Among the lines below, a stretch begins at the one with "HfSnSe4 (P2/m) by" and ends at the one with "Within DFT-HSE06, Cd3Hg3S2Se4". Repeat that stretch exactly, ends included.

+ + +

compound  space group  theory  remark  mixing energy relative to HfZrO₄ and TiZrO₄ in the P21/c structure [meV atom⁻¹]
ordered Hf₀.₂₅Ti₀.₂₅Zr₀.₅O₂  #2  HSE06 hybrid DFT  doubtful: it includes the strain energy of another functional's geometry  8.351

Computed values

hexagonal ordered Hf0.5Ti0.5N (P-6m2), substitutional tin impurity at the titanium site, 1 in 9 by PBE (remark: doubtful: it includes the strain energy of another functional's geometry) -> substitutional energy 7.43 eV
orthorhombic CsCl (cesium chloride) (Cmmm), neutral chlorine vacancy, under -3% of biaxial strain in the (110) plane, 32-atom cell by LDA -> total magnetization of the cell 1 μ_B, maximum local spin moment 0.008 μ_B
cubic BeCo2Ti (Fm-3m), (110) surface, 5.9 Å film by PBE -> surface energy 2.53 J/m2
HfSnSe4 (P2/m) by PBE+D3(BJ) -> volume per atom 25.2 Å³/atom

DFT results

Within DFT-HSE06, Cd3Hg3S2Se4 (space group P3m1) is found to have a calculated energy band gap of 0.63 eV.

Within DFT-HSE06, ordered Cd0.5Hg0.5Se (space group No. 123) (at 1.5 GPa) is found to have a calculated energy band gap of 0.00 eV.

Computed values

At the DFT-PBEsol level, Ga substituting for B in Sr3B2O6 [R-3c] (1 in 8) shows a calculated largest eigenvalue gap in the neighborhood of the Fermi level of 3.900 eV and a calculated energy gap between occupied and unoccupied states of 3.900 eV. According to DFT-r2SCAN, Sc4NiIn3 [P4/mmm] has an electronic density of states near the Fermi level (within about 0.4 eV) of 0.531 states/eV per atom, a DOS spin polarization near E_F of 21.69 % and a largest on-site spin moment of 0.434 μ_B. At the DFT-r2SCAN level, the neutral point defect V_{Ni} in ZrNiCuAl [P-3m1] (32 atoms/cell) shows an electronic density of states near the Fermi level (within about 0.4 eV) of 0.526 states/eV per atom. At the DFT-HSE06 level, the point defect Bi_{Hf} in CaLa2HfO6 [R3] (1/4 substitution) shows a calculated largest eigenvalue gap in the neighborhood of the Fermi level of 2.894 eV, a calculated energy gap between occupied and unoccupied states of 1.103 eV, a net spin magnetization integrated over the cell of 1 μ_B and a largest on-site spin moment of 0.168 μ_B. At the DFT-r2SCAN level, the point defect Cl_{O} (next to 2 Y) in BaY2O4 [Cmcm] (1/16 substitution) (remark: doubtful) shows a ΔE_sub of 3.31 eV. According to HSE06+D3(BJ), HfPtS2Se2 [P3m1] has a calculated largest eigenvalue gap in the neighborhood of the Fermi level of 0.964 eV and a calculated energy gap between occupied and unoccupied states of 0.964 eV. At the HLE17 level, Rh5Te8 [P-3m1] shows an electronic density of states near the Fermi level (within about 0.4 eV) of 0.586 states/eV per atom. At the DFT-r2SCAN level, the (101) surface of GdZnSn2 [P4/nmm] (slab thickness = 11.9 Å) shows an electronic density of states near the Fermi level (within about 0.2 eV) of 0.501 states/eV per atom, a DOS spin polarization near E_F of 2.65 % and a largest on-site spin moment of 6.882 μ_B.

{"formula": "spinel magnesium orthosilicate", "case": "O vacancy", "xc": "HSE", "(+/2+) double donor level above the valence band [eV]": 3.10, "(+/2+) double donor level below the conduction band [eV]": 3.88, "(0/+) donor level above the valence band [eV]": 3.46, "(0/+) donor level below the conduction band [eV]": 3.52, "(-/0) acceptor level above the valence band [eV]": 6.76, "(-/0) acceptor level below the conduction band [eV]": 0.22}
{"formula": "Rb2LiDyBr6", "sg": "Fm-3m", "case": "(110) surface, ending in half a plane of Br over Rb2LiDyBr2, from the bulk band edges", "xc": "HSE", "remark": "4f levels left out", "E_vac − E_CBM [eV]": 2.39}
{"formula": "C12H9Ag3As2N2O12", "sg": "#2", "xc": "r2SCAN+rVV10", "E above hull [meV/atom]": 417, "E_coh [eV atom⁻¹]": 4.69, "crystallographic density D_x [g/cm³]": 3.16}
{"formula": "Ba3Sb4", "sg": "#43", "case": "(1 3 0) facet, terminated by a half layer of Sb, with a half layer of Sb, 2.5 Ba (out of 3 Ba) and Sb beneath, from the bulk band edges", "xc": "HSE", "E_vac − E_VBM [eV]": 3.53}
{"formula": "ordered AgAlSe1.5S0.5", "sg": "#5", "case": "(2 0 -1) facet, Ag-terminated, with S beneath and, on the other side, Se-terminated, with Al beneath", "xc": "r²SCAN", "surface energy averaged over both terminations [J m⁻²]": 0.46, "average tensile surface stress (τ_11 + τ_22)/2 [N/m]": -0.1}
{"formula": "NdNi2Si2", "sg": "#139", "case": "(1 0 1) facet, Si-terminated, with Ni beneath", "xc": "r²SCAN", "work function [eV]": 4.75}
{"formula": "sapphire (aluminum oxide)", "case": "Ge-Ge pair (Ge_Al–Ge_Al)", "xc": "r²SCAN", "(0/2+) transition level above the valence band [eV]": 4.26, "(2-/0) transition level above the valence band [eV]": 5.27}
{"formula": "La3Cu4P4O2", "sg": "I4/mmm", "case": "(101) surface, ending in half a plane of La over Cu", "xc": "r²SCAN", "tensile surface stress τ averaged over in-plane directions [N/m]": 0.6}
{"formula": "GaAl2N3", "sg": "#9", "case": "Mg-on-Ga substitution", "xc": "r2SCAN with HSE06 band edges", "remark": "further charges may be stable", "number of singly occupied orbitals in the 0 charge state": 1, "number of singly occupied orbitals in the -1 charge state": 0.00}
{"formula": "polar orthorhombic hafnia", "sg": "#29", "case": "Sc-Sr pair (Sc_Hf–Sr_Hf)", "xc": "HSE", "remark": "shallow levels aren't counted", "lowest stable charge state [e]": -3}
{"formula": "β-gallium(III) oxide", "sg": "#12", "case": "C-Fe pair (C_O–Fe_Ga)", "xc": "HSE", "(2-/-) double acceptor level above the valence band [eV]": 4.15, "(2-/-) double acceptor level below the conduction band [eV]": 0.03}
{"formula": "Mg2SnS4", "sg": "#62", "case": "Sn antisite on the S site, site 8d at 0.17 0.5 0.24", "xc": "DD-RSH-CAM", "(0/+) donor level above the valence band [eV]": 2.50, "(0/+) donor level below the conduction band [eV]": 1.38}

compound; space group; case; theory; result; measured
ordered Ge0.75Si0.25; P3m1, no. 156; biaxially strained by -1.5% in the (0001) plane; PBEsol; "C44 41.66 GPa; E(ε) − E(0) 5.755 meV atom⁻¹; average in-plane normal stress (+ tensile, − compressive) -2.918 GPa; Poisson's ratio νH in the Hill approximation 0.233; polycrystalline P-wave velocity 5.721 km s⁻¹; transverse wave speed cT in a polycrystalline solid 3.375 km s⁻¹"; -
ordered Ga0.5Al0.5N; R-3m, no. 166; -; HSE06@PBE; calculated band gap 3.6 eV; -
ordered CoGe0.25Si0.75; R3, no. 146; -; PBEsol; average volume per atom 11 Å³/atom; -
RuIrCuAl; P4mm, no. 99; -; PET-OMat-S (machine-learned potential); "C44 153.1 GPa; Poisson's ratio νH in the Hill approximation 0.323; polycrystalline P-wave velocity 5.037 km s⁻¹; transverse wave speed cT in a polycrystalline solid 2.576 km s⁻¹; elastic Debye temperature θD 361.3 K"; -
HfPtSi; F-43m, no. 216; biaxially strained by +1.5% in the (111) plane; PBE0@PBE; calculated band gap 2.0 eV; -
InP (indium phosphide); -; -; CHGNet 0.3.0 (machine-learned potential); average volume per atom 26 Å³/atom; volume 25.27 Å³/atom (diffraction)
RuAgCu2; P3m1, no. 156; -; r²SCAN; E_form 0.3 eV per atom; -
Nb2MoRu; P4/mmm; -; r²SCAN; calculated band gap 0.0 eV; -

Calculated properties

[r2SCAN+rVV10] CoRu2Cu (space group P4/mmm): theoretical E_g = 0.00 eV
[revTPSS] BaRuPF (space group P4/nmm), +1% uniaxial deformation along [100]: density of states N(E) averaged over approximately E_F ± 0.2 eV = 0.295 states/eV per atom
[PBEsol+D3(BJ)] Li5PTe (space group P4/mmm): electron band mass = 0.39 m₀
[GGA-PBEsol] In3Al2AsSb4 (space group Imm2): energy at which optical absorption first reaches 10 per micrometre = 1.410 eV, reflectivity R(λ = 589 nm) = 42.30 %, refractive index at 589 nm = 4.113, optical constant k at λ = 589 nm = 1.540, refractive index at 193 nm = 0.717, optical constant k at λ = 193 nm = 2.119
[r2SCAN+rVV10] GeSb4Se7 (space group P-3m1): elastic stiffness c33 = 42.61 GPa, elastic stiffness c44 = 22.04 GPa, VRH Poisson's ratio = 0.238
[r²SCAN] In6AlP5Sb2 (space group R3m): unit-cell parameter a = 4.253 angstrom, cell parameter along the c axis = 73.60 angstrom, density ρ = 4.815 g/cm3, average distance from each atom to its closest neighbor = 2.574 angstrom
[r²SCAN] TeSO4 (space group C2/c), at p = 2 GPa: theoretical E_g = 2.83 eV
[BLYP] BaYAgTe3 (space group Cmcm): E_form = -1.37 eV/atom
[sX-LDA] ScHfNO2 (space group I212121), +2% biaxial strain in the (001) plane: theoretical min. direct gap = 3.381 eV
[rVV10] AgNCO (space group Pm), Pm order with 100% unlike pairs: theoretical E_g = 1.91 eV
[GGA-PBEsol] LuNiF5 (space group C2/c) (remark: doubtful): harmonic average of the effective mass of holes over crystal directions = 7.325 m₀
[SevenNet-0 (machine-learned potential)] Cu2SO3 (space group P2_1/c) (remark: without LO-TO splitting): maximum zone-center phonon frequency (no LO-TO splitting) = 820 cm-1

+ + +

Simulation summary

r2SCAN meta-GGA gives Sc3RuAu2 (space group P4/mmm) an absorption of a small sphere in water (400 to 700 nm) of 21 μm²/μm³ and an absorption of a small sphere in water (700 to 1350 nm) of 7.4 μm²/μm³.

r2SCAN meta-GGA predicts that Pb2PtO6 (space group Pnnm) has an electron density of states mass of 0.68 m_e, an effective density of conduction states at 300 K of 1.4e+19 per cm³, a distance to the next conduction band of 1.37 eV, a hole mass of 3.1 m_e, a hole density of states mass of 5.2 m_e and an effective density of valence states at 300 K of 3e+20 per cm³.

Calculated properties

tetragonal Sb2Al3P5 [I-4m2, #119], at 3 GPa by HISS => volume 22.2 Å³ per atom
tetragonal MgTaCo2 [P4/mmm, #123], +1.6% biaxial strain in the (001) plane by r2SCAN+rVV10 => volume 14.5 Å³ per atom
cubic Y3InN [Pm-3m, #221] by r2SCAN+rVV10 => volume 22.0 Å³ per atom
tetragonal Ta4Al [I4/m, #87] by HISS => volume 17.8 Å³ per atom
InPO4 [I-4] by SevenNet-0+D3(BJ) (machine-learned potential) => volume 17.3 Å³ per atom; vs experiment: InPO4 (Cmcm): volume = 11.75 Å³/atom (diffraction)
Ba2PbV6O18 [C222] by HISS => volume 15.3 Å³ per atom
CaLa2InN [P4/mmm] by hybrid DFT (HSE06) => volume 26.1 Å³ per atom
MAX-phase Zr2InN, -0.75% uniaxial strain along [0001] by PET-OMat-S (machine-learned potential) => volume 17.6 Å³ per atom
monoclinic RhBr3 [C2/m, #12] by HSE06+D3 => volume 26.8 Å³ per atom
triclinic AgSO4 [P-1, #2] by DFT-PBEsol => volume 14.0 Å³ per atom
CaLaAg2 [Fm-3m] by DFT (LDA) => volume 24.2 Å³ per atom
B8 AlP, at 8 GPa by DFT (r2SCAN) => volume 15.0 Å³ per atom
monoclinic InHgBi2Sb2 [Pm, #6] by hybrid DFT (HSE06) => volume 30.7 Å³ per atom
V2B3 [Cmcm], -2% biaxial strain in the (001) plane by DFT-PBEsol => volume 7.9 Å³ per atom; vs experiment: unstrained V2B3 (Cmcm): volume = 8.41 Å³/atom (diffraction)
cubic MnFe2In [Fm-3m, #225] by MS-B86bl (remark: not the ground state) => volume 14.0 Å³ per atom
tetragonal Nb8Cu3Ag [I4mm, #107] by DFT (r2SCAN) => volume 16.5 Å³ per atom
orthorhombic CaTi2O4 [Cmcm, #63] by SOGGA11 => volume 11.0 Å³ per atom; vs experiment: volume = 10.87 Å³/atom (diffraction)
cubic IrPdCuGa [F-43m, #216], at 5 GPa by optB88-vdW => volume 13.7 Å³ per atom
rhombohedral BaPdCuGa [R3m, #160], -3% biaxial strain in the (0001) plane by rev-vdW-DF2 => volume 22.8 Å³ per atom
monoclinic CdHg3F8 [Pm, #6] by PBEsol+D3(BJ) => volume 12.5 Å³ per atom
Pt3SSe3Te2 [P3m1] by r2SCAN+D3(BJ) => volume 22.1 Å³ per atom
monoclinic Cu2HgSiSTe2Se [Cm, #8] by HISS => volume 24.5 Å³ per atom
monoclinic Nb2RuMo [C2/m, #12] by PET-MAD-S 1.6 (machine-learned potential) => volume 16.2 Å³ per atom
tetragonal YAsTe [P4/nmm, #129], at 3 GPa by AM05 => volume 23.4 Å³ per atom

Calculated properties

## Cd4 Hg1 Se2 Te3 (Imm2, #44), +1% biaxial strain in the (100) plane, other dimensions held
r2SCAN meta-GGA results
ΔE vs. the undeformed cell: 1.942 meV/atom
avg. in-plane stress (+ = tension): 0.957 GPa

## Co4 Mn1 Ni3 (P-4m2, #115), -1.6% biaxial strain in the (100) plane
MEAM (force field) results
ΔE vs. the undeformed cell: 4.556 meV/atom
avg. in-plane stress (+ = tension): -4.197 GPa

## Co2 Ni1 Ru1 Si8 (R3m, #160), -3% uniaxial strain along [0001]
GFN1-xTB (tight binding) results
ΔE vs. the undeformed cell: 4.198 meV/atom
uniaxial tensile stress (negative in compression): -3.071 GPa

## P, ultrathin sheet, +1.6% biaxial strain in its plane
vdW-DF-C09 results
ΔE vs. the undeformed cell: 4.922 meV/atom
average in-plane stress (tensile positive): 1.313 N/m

+ + +

Your solution ->
HfSnSe4 (P2/m) by PBE+D3(BJ) -> volume per atom 25.2 Å³/atom

DFT results

Within DFT-HSE06, Cd3Hg3S2Se4 (space group P3m1) is found to have a calculated energy band gap of 0.63 eV.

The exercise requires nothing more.